Just when you thought Michael Howard's powerful assault on Tony Blair at last Wednesday's Prime Minister's Questions meant that maybe the Tories weren't so bad after all, comes more news of what they're up to in their election campaigning.

Saturday's Guardian carries a
report on the Tories' anti-immigration campaign. The original print version of this article (but not the online version) includes a photo of a new Tory billboard. It reads:

"It's not racist to impose limits on immigration."
Underneath is the strapline,

"Are you thinking what we're thinking?"
This is part of the Tory strategy of 'dog whistle' politics, messages that are heard only by those for whom they are intended.
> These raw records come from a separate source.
Calculated properties

NiYBaTe3 (C2/m, no. 12) | r²SCAN+rVV10 | electron occupation of the 5p subshell per barium atom: 6.0 | centre of gravity of the occupied Ba 5p states with respect to the Fermi energy: -13.96 eV | electron occupation of the 4d subshell per yttrium atom: 2.0 | electron occupation of the 3d subshell per nickel atom: 8.9 | centre of gravity of the occupied Ni 3d states with respect to the Fermi energy: -1.76 eV | electron occupation of the 5s subshell per tellurium atom: 1.8
GaZn3Ir2 (C2/c, no. 15) | DFT-r2SCAN | electron occupation of the 4p subshell per gallium atom: 2.5 | centre of gravity of the occupied Ga 4p states with respect to the Fermi energy: -3.92 eV
SnTaFe2 (Fm-3m, no. 225) | DFT-r2SCAN | electron occupation of the 3d subshell per iron atom: 6.9 | centre of gravity of the occupied Fe 3d states with respect to the Fermi energy: -2.24 eV | electron occupation of the 5d subshell per tantalum atom: 4.1 | centre of gravity of the occupied Ta 5d states with respect to the Fermi energy: -2.93 eV | electron occupation of the 5s subshell per tin atom: 1.3 | centre of gravity of the occupied Sn 5s states with respect to the Fermi energy: -9.29 eV
Y4Ni3MnO12 (P-1) | r²SCAN+U | electron occupation of the 4d subshell per yttrium atom: 1.2 | DOS-weighted average of E − E_VBM over occupied Y 4d states: -3.33 eV | electron occupation of the 3d subshell per nickel atom: 8.1 | DOS-weighted average of E − E_VBM over occupied Ni 3d states: -3.35 eV | electron occupation of the 3d subshell per manganese atom: 4.8 | DOS-weighted average of E − E_VBM over occupied Mn 3d states: -4.14 eV
VK2Br4 (Cmmm, no. 65) | r²SCAN+U+rVV10 | electron occupation of the 3p subshell per potassium atom: 6.0 | DOS-weighted average of E − E_VBM over occupied K 3p states: -13.30 eV | electron occupation of the 3d subshell per vanadium atom: 3.6 | DOS-weighted average of E − E_VBM over occupied V 3d states: -0.79 eV | electron occupation of the 4p subshell per bromine atom: 5.6 | DOS-weighted average of E − E_VBM over occupied Br 4p states: -2.70 eV
Sr2ZnGeSi2 (P63/mmc) | DFT-r2SCAN | electron occupation of the 3p subshell per silicon atom: 3.2 | centre of gravity of the occupied Si 3p states with respect to the Fermi energy: -3.36 eV
Hf3Al (Pm-3m) | DFT-r2SCAN | electron occupation of the 5d subshell per hafnium atom: 3.1 | centre of gravity of the occupied Hf 5d states with respect to the Fermi energy: -1.75 eV | electron occupation of the 3p subshell per aluminum atom: 2.4 | centre of gravity of the occupied Al 3p states with respect to the Fermi energy: -2.66 eV
BaCa2In6O12 (P-6) | DFT-r2SCAN | electron occupation of the 5p subshell per barium atom: 5.9 | DOS-weighted average of E − E_VBM over occupied Ba 5p states: -10.96 eV | electron occupation of the 5s subshell per indium atom: 0.6 | DOS-weighted average of E − E_VBM over occupied In 5s states: -4.32 eV | electron occupation of the 5p subshell per indium atom: 0.8 | DOS-weighted average of E − E_VBM over occupied In 5p states: -2.53 eV
Re2U2C3 (C2/m, no. 12) | DFT-r2SCAN | electron occupation of the 6d subshell per uranium atom: 2.7 | electron occupation of the 5f subshell per uranium atom: 2.8 | centre of gravity of the occupied U 5f states with respect to the Fermi energy: -1.01 eV | electron occupation of the 5d subshell per rhenium atom: 5.4 | centre of gravity of the occupied Re 5d states with respect to the Fermi energy: -3.80 eV | electron occupation of the 2p subshell per carbon atom: 3.0
Ce4Fe3B6 (R-3m) | DFT-r2SCAN | electron occupation of the 5d subshell per cerium atom: 2.5 | centre of gravity of the occupied Ce 5d states with respect to the Fermi energy: -2.51 eV | electron occupation of the 4f subshell per cerium atom: 1.1 | centre of gravity of the occupied Ce 4f states with respect to the Fermi energy: -0.78 eV | electron occupation of the 3d subshell per iron atom: 6.6 | centre of gravity of the occupied Fe 3d states with respect to the Fermi energy: -2.51 eV
RhCaAsF (P4/nmm, no. 129) | DFT-r2SCAN | electron occupation of the 2p subshell per fluorine atom: 5.8 | centre of gravity of the occupied F 2p states with respect to the Fermi energy: -7.48 eV
PtCaAs (I4_1md, no. 109) | DFT-r2SCAN | electron occupation of the 5d subshell per platinum atom: 9.2 | centre of gravity of the occupied Pt 5d states with respect to the Fermi energy: -3.36 eV | electron occupation of the 4s subshell per arsenic atom: 1.7 | centre of gravity of the occupied As 4s states with respect to the Fermi energy: -11.55 eV | electron occupation of the 4p subshell per arsenic atom: 4.1 | centre of gravity of the occupied As 4p states with respect to the Fermi energy: -3.50 eV
antiperovskite Li3OBr (Pm-3m) | DFT-r2SCAN | electron occupation of the 2p subshell per oxygen atom: 5.5 | DOS-weighted average of E − E_VBM over occupied O 2p states: -0.73 eV | electron occupation of the 4p subshell per bromine atom: 5.7 | DOS-weighted average of E − E_VBM over occupied Br 4p states: -3.16 eV
SnY6P2Te3 (C2/m, no. 12) | r²SCAN+rVV10 | electron occupation of the 4d subshell per yttrium atom: 2.1 | electron occupation of the 5s subshell per tin atom: 1.3 | centre of gravity of the occupied Sn 5s states with respect to the Fermi energy: -7.49 eV | electron occupation of the 5p subshell per tin atom: 3.2 | centre of gravity of the occupied Sn 5p states with respect to the Fermi energy: -1.75 eV | electron occupation of the 3p subshell per phosphorus atom: 4.0
ErIrGa (Pnma) | DFT-r2SCAN | electron occupation of the 5d subshell per erbium atom: 2.1 | centre of gravity of the occupied Er 5d states with respect to the Fermi energy: -2.86 eV | electron occupation of the 5d subshell per iridium atom: 8.1 | centre of gravity of the occupied Ir 5d states with respect to the Fermi energy: -2.64 eV | electron occupation of the 4s subshell per gallium atom: 1.1 | centre of gravity of the occupied Ga 4s states with respect to the Fermi energy: -7.02 eV
Pu3RbI8 (R-3m, no. 166) | r²SCAN+rVV10 | electron occupation of the 4p subshell per rubidium atom: 6.0 | centre of gravity of the occupied Rb 4p states with respect to the Fermi energy: -12.04 eV | electron occupation of the 6d subshell per plutonium atom: 1.6 | electron occupation of the 5f subshell per plutonium atom: 5.7 | centre of gravity of the occupied Pu 5f states with respect to the Fermi energy: -0.70 eV | electron occupation of the 5p subshell per iodine atom: 5.3
InNi5La (P6_3/mmc, no. 194) | DFT-r2SCAN | electron occupation of the 5d subshell per lanthanum atom: 2.6 | centre of gravity of the occupied La 5d states with respect to the Fermi energy: -2.86 eV | electron occupation of the 4f subshell per lanthanum atom: 0.2 | centre of gravity of the occupied La 4f states with respect to the Fermi energy: -1.75 eV | electron occupation of the 3d subshell per nickel atom: 8.8 | centre of gravity of the occupied Ni 3d states with respect to the Fermi energy: -1.82 eV
SnGa2Cl8 (C2/m, no. 12) | r²SCAN+rVV10 | electron occupation of the 4s subshell per gallium atom: 0.9 | DOS-weighted average of E − E_VBM over occupied Ga 4s states: -8.33 eV | electron occupation of the 4p subshell per gallium atom: 1.5 | electron occupation of the 5s subshell per tin atom: 2.0 | DOS-weighted average of E − E_VBM over occupied Sn 5s states: -4.29 eV | electron occupation of the 5p subshell per tin atom: 1.2
CuPd8Sb2 (Immm, no. 71) | DFT-r2SCAN | electron occupation of the 4d subshell per palladium atom: 9.4 | centre of gravity of the occupied Pd 4d states with respect to the Fermi energy: -2.86 eV | electron occupation of the 3d subshell per copper atom: 9.8 | centre of gravity of the occupied Cu 3d states with respect to the Fermi energy: -1.97 eV | electron occupation of the 5s subshell per antimony atom: 1.5 | centre of gravity of the occupied Sb 5s states with respect to the Fermi energy: -10.42 eV
PdK2Br4F2 (C2/m, no. 12) | r²SCAN+rVV10 | electron occupation of the 3p subshell per potassium atom: 6.0 | DOS-weighted average of E − E_VBM over occupied K 3p states: -11.97 eV | electron occupation of the 4d subshell per palladium atom: 8.2 | DOS-weighted average of E − E_VBM over occupied Pd 4d states: -3.78 eV | electron occupation of the 4p subshell per bromine atom: 5.4 | DOS-weighted average of E − E_VBM over occupied Br 4p states: -1.68 eV
NbRb5S4F2 (Amm2, no. 38) | r²SCAN+rVV10 | electron occupation of the 4p subshell per rubidium atom: 6.0 | DOS-weighted average of E − E_VBM over occupied Rb 4p states: -9.79 eV | electron occupation of the 4d subshell per niobium atom: 3.8 | DOS-weighted average of E − E_VBM over occupied Nb 4d states: -2.11 eV | electron occupation of the 3p subshell per sulfur atom: 4.8 | DOS-weighted average of E − E_VBM over occupied S 3p states: -1.18 eV
Hf2ScMgN4 (Imma, no. 74) | DFT-r2SCAN | electron occupation of the 3d subshell per scandium atom: 1.5 | centre of gravity of the occupied Sc 3d states with respect to the Fermi energy: -4.20 eV | electron occupation of the 5d subshell per hafnium atom: 2.2 | centre of gravity of the occupied Hf 5d states with respect to the Fermi energy: -5.06 eV | electron occupation of the 2p subshell per nitrogen atom: 4.3 | centre of gravity of the occupied N 2p states with respect to the Fermi energy: -4.77 eV
PdMgCuF6 (P4_2nm, no. 102) | r²SCAN+U | electron occupation of the 3d subshell per copper atom: 9.1 | DOS-weighted average of E − E_VBM over occupied Cu 3d states: -3.97 eV | electron occupation of the 4d subshell per palladium atom: 8.3 | DOS-weighted average of E − E_VBM over occupied Pd 4d states: -1.89 eV | electron occupation of the 2p subshell per fluorine atom: 5.7 | DOS-weighted average of E − E_VBM over occupied F 2p states: -4.22 eV
MnBiNaSe3 (P2_1/m, no. 11) | r²SCAN+rVV10 | electron occupation of the 6s subshell per bismuth atom: 2.0 | DOS-weighted average of E − E_VBM over occupied Bi 6s states: -10.23 eV | electron occupation of the 6p subshell per bismuth atom: 2.3 | electron occupation of the 3d subshell per manganese atom: 5.4 | DOS-weighted average of E − E_VBM over occupied Mn 3d states: -2.61 eV | electron occupation of the 4p subshell per selenium atom: 4.8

If the turnout is as low as it was in 2001 (59%) or even lower, then much will hinge on differential turnout. The Tory objective is to mobilise the party's core support. This narrow appeal makes little sense until you realise that New Labour built a coalition of support in 1997 and 2001 that was wide but not deep. There is increasing disillusionment among erstwhile Labour voters, particularly women (see the ICM poll in today's News of the World). The Tories don't need disillusioned Labour voters to vote Tory; they just need them to abstain.

There is a general tendency to underestimate the Tories. Most of their campaigning is going on 'under the radar', through techniques such as phone-polling and targeted letters. They're unlikely to win, but will do much better than most people think.